The original flow was synchronous and per-document: a calling service kicked off an analysis, looped over providers in order, and blocked. That had three problems:

  1. Latency. Sequential calls to slow providers blocked the analysis path.
  2. Cost. No deduplication — the same CNPJ could be re-fetched within minutes by different consumers.
  3. No batch path. When operations needed to refresh thousands of CNPJs overnight, there was nothing purpose-built.

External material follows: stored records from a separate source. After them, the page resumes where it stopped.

[PET-OMat-S+D3(BJ) (machine-learned potential)] GeSbSe3 [R-3], -0.5% uniaxial strain along [1-100]: volume per atom = 25.9 Å3/atom
[r2SCAN] Sc2Ge [P6_3/mmc]: volume per atom = 19.5 Å3/atom
[PET-OMAD-S (machine-learned potential)] LaYV2O8 [I-4m2]: volume per atom = 14.2 Å3/atom
[LDA] CaLaPtCu [P3m1]: volume per atom = 23.6 Å3/atom
[rVV10] GeO2 [Ibam], at 6 GPa (remark: doubtful: it relaxed to a cell whose proportions differ from the given one's by over 8%): volume per atom = 12.1 Å3/atom [experimental value: GeO2 (P42/mnm) at ambient pressure: volume 9.20 Å³/atom (diffraction)]
[optPBE-vdW] TiSn3S3Se5 [P3m1], -0.8% uniaxial strain along [1-100]: volume per atom = 25.4 Å3/atom
[PBEsol] Al2Sc3N5 [C2/m]: volume per atom = 10.1 Å3/atom
[PET-OMat-S (machine-learned potential)] GaAlP2 [Pmn21]: volume per atom = 20.9 Å3/atom
[r2SCAN-L] HfZr4Zn3 [P4/mmm] (remark: doubtful: it relaxed to a cell whose proportions differ from the given one's by over 8%): volume per atom = 19.6 Å3/atom
[r2SCAN] CdZnS2 [R3m], -2.4% uniaxial strain along [0001]: volume per atom = 22.2 Å3/atom
[PET-OMat-S+D3(BJ) (machine-learned potential)] B3 MgSe, -0.8% biaxial strain in the (001) plane: volume per atom = 25.8 Å3/atom
[PBEsol] Mg2Hg3Se3Te2 [R3m]: volume per atom = 30.1 Å3/atom
[HSE06] Cs2SnPbSb2 [Pm]: volume per atom = 42.5 Å3/atom
[MACE-MPA-0 (machine-learned potential)] HfGe2 [Cmcm], -2% uniaxial strain along [001]: volume per atom = 17.7 Å3/atom [experimental value: unstrained HfGe2 (Cmcm): volume 18.03 Å³/atom (diffraction)]
[PBEsol] Ag2AsS3 [Imm2], -4.5% biaxial strain in the (100) plane: volume per atom = 20.3 Å3/atom
[PET-OMAD-S (machine-learned potential)] Co4Ni4AsP3 [I4mm], at 2.5 GPa: volume per atom = 11.0 Å3/atom
[optB88-vdW] BaSrCaF6 [Imm2]: volume per atom = 16.9 Å3/atom
[LAK] GaB2P3 [P3m1], at 4 GPa: volume per atom = 14.2 Å3/atom
[r2SCAN+rVV10] ZnIn2SnO6 [R3], -2.4% uniaxial strain along [0001]: volume per atom = 11.8 Å3/atom
[MACE-MPA-0 (machine-learned potential)] Ba2Al3GaO8 [P1]: volume per atom = 15.7 Å3/atom
[PBEsol] Hf6PtAl2 [P-62m], -3% biaxial strain in the (11-20) plane: volume per atom = 19.0 Å3/atom
[rVV10] Bi3AsSe6 [R3m]: volume per atom = 28.4 Å3/atom
[PBEsol] Zr2InMg [P4/mmm]: volume per atom = 21.5 Å3/atom
[r2SCAN] Al3InAs4 [P-43m], at 6 GPa: volume per atom = 22.5 Å3/atom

The Document Purchasing API was extracted as a dedicated service to fix all three.

Architecture

caller service ──► Document Purchasing API ──┬─► provider adapter A
                          │                  ├─► provider adapter B
                          │                  └─► provider adapter ...
                          │
                          ├─► document store
                          │
                          └─► webhook dispatcher ──► caller callback

Surface

Two endpoints cover both consumption styles:

  • POST /purchases — accepts a list of {document_type, target} items, returns a purchase_id, and registers a callback URL.
  • GET /purchases/{id} — synchronous read for callers that prefer polling.

Async core

Each batch fans out into per-document jobs on a queue. Workers pull jobs, dispatch through the right provider adapter, persist the response, and signal completion. The webhook dispatcher fires the callback once all jobs in a batch reach a terminal state.

Idempotency

Two layers:

  • Batch-level: a caller-supplied idempotency key short-circuits repeated batches within a TTL.
  • Document-level: a document fetched within the last N hours is served from cache instead of re-billing the provider.

Failure handling

Per-job exponential backoff with a cap, a dead-letter queue for terminal failures, and a separate replay endpoint so operators can manually retrigger DLQ items after a provider incident.

Webhook delivery

Each callback is signed with HMAC, retried on 5xx with exponential backoff, and exposes a manual replay endpoint on the receiver's side. Delivery state is tracked per attempt.

Trade-offs

Async-first instead of sync API. Every caller now has to handle webhooks or poll. In return, slow providers no longer dictate the latency of the calling service, and ops batch jobs reuse the same code path as live traffic.

Cache by document, not by request. A single batch can split into partial-cache, partial-fetch — more complex hit/miss accounting. The benefit is significant provider spend reduction for hot CNPJs (the same large company gets analyzed across many credit operations).

HMAC-signed webhooks instead of mTLS. Receivers must verify signatures correctly, which pushed some education onto consumers. The benefit was avoiding cert lifecycle management across the receiver fleet, which was the larger operational cost.

Outcome

  • Latency. Analyses that depend on slow providers no longer block the calling service — the caller keeps moving while the API works in the background.
  • Provider spend. Hot CNPJs (large companies analyzed across many credit operations) get served from cache rather than re-billing the provider on every request.
  • Operability. Mass refreshes that previously required custom scripts became self-serve through the same replay/retrigger surface used for incident recovery.
  • Footprint. A single API now backs onboarding, ongoing monitoring, and ops batch jobs — collapsing what used to be three different code paths.